Ernst Käsemann: The Student Who Broke With Bultmann
Käsemann is my favorite kind of theologian to collect, because his books are also a record of an argument with his own teacher. He earned his doctorate at Marburg in 1931 under Rudolf Bultmann, and the two stayed in close theological and personal correspondence for the rest of Bultmann's life — right up until the moment Käsemann, in a 1953 lecture to a circle of Bultmann's own former students, effectively told him he was wrong.

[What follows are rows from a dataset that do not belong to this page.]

Estimated by a model fitted to DFT

compound	functional	remark	interfacial work of separation [J/m^2]
rock-salt ThSe (100) with a bcc Na (110) overlayer	ML-estimated r²SCAN+rVV10	-	0.4
columbite MgNb$_2$O$_6$ (100) with an orthorhombic Ir$_2$Si (001) overlayer	ML-estimated r²SCAN+rVV10	this method failed a lab check: work of separation	1.2
Pm-3m TaIr3(100) on Cmc21 Ca3Ti2O7(100)	ML-estimated r²SCAN+rVV10	this method failed a lab check: work of separation	2.9
orthorhombic RuSb$_2$ (110) with a fcc Cu (110) overlayer	ML-estimated r²SCAN+rVV10	this method failed a lab check: work of separation	2.3
orthorhombic P$_2$O$_5$ (100) with a hexagonal Be (0001) overlayer	ML-estimated r²SCAN+rVV10	this method failed a lab check: work of separation	0.4
Ce (111)/PdCoO$_2$ (01−12) interface	ML-estimated r²SCAN+rVV10	this method has passed no lab check, and failed one on pairs that react	3.4
hexagonal TiB$_2$ (0001) with a bcc W (110) overlayer	ML-estimated r²SCAN+rVV10	-	6.5
cubic TiW (111) [bcc (111)] with a tetragonal TiAl$_3$ (001) overlayer	ML-estimated r²SCAN+rVV10	-	3.9
Pa-3 ZnSe2(100) on P4/nmm BaHCl(001)	ML-estimated r²SCAN+rVV10	-	0.4
Pm-3m LaPb3(110) on I4/mmm Sr2ZnN2(110)	ML-estimated r²SCAN+rVV10	this method failed a lab check: work of separation	1.1
Lu2Ti2O7 (110)/Tl2PtCl6 (110) interface	ML-estimated r²SCAN+rVV10	-	0.5
cubic AlAs (110) with a cubic CoAl (110) overlayer	ML-estimated r²SCAN+rVV10	this method failed a lab check: work of separation	2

That lecture, “The Problem of the Historical Jesus,” published in 1954, is the founding document of what scholars call the New Quest — a direct challenge to Bultmann's skepticism about recovering anything of the historical Jesus behind the Gospels' kerygma. It's a short, dense piece, usually found collected in his essay volumes, and it's worth reading precisely because you can hear a student's respect for his teacher and his refusal to simply inherit his conclusions in the same breath.
Before any of that scholarly reckoning, though, Käsemann was a Confessing Church pastor in Gelsenkirchen, a coal-mining district, where in 1937 he spent several weeks in Gestapo detention for publicly defending communist miners from the pulpit. It's not incidental biography — the same willingness to argue against the institution he belonged to shows up later in how he read Paul.
His scholarly capstone is the Commentary on Romans (German 1973, English translation 1980), the summation of a career spent arguing that Paul's theology can't be understood apart from Jewish apocalyptic expectation — Käsemann's own memorable phrase was that apocalyptic is “the mother of Christian theology.” Pair it with the essay collection Perspectives on Paul (1971) and the earlier New Testament Questions of Today (1969) for the fuller arc of his thinking on Paul before the commentary pulled it all together.